Be careful though because the current movie trailer indicates a departure from the 1951 script. Instead of portraying extraterrestrial beings as the peaceful emissaries they historically have been in real life, Hollywood again seems determined to impose its addiction to fictional violence on the masses.
Boulder resident, Paola Harris, teaches a course about Hollywood’s role in disclosing UFO information. She has proposed that the 1951 version of The Day the Earth Stood Still (DESS) may have been the first collaboration between the military and film industry. The goal was to get the public used to the reality that “we are not alone”.
Many U.S. Presidents have known about UFO’s from “outer space”. On February 22, 1944, President Franklin Roosevelt wrote a “Double Top Secret” memorandum to the “The Special Committee on Non-Terrestrial Science and Technology”. He wrote about using “…non-terrestrial know-how in atomic energy…” and “…coming to grips with the reality that our planet is not the only one harboring intelligent life in the universe.”
The 1951 DESS movie takes place in Washington, D.C. with an ethical emissary from outer space seeking peaceful relations with Earth and warning world leaders to not use atomic weapons. In real life, the following year in July 1952, numerous UFO’s were seen hovering over the U.S. Capitol for hours. Photos of the UFO’s were part of front-page stories.

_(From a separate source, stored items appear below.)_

Task: estimate the r²SCAN+rVV10 result for Mn₂P₂S₃Se₃ (R3) ((0001) plane strained biaxially by -0.5%).
Answer: ε_⊥ (normal to the (0001) plane) 0.239 %

Task: estimate the r²SCAN+D3(BJ) result for SnGeSe₄ (P3̄m1) ((0001) plane strained biaxially by +2%).
Answer: ε_⊥ (normal to the (0001) plane) -1.851 %

Task: estimate the PBE result for MgZn7S8 (P3m1) (+2% biaxial strain in the (0001) plane).
Answer: ε_⊥ (normal to the (0001) plane) -1.222 %

Task: estimate the PBE result for Hf₃Zr₂N₅ (R3̄m) ((0001) plane strained biaxially by -2%).
Answer: ε_⊥ (normal to the (0001) plane) 1.755 %

Task: estimate the PBEsol result for hcp Fe (P63/mmc) (+1% biaxial strain in the (0001) plane).
Answer: ε_⊥ (normal to the (0001) plane) -0.519 %

Q: What does PBEsol give for Sr3GeS (P3m1) (+3% biaxial strain in the (0001) plane)?
A: The ε_⊥ (normal to the (0001) plane) is 1.672 %.

Task: estimate the LDA result for GeSi₇ (R3m) ((0001) plane strained biaxially by -2%).
Answer: ε_⊥ (normal to the (0001) plane) 0.925 %

Task: estimate the PBE result for CdHgSTe (R3m) (+3% biaxial strain in the (0001) plane).
Answer: ε_⊥ (normal to the (0001) plane) -2.212 %

Q: What does PBE give for CdNiSe2 (R3m) (-0.8% biaxial strain in the (0001) plane)?
A: The ε_⊥ (normal to the (0001) plane) is 0.759 %.

Task: estimate the PBEsol result for In3Ga4P7 (R3m) (-1.5% biaxial strain in the (0001) plane).
Answer: ε_⊥ (normal to the (0001) plane) 0.793 %

Task: estimate the PBE+D3(BJ) result for InGaSeTe (R3m) ((0001) plane strained biaxially by +1.2%).
Answer: ε_⊥ (normal to the (0001) plane) -0.865 %

Q: What does PBE give for wurtzite MgTe (P6₃mc) ((0001) plane strained biaxially by -1%)?
A: The ε_⊥ (normal to the (0001) plane) is 0.833 %.

Q: What does PBE give for 21R-SiC ((0001) plane strained biaxially by -1.6%)?
A: The ε_⊥ (normal to the (0001) plane) is 0.318 %.

Task: estimate the PBEsol result for HfZrTiN₃ (P3m1) ((0001) plane strained biaxially by +0.75%).
Answer: ε_⊥ (normal to the (0001) plane) -0.624 %

Q: What does PBEsol give for CdMnSSe (R3m) ((0001) plane strained biaxially by +2%)?
A: The ε_⊥ (normal to the (0001) plane) is -1.904 %.

Task: estimate the r²SCAN+D3(BJ) result for Al8Te4Se3S (P3m1) (-3.6% biaxial strain in the (0001) plane).
Answer: ε_⊥ (normal to the (0001) plane) 1.946 %

Q: What does r2SCAN give for KMgNiO₆I (P312) ((0001) plane strained biaxially by +1.2%)?
A: The ε_⊥ (normal to the (0001) plane) is -0.257 %.

Q: What does r2SCAN give for InGaO₃ (R3̄) ((0001) plane strained biaxially by -0.5%)?
A: The ε_⊥ (normal to the (0001) plane) is 0.447 %.

Task: estimate the r2SCAN result for Ti₂CN (R3̄m) ((0001) plane strained biaxially by +2%).
Answer: ε_⊥ (normal to the (0001) plane) -1.016 %

Task: estimate the rev-vdW-DF2 result for graphite (C) (P6₃/mmc) ((0001) plane strained biaxially by +0.5%).
Answer: ε_⊥ (normal to the (0001) plane) 0.099 %

Task: estimate the PBEsol result for MnFe2Ni9 (P-3m1) (+1.5% biaxial strain in the (0001) plane).
Answer: ε_⊥ (normal to the (0001) plane) -0.836 %

Q: What does PBE give for WSiC₂ (P6₃mc) ((0001) plane strained biaxially by +1.5%)?
A: The ε_⊥ (normal to the (0001) plane) is -0.818 %.

Task: estimate the PBE+D3(BJ) result for WMoSe₂Te₂ (P3m1) ((0001) plane strained biaxially by -1.5%).
Answer: ε_⊥ (normal to the (0001) plane) 0.637 %

Q: What does PBE give for Hf₃CN₂ (P3̄m1) ((0001) plane strained biaxially by -0.8%)?
A: The ε_⊥ (normal to the (0001) plane) is 0.524 %.

Q: What does PBEsol give for YSc (P-6m2) (+1.2% biaxial strain in the (0001) plane)?
A: The ε_⊥ (normal to the (0001) plane) is -0.668 %.

Task: estimate the PBEsol result for Hf₂Ti₂C₃N (R3̄m) ((0001) plane strained biaxially by +2%).
Answer: ε_⊥ (normal to the (0001) plane) -1.017 %

Q: What does PBEsol give for InGa₂N₃ (P3m1) ((0001) plane strained biaxially by +1%)?
A: The ε_⊥ (normal to the (0001) plane) is -0.555 %.

Q: What does PBEsol give for Na₃LiS₄ (P3̄m1) ((0001) plane strained biaxially by -1.2%)?
A: The ε_⊥ (normal to the (0001) plane) is 0.403 %.

Task: estimate the PBE result for InSc₃O₆ (R3) ((0001) plane strained biaxially by +2%).
Answer: ε_⊥ (normal to the (0001) plane) -1.765 %

Task: estimate the r2SCAN result for CaPb2 (P63/mmc) (-1% biaxial strain in the (0001) plane).
Answer: ε_⊥ (normal to the (0001) plane) 0.646 %

Q: What does r2SCAN give for TiNbAlC (P-6m2) (+0.8% biaxial strain in the (0001) plane)?
A: The ε_⊥ (normal to the (0001) plane) is -0.521 %.

Q: What does PBE give for Sn7Si5 (P3m1) (-2% biaxial strain in the (0001) plane)?
A: The ε_⊥ (normal to the (0001) plane) is 1.266 %.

On Feb. 20-21, 1954, President Eisenhower met representatives from another planet. Dr. Michael Salla of the Exopolitics Institute has offered details of this from eyewitnesses. The purpose of the meeting was to negotiate a treaty in which the extraterrestrial people demanded that the U.S. stop exploding atomic bombs. Eisenhower didn’t go for it. Nine days later on March 1st, the U.S. exploded its largest nuclear bomb to this day. The author of this article was born the same day.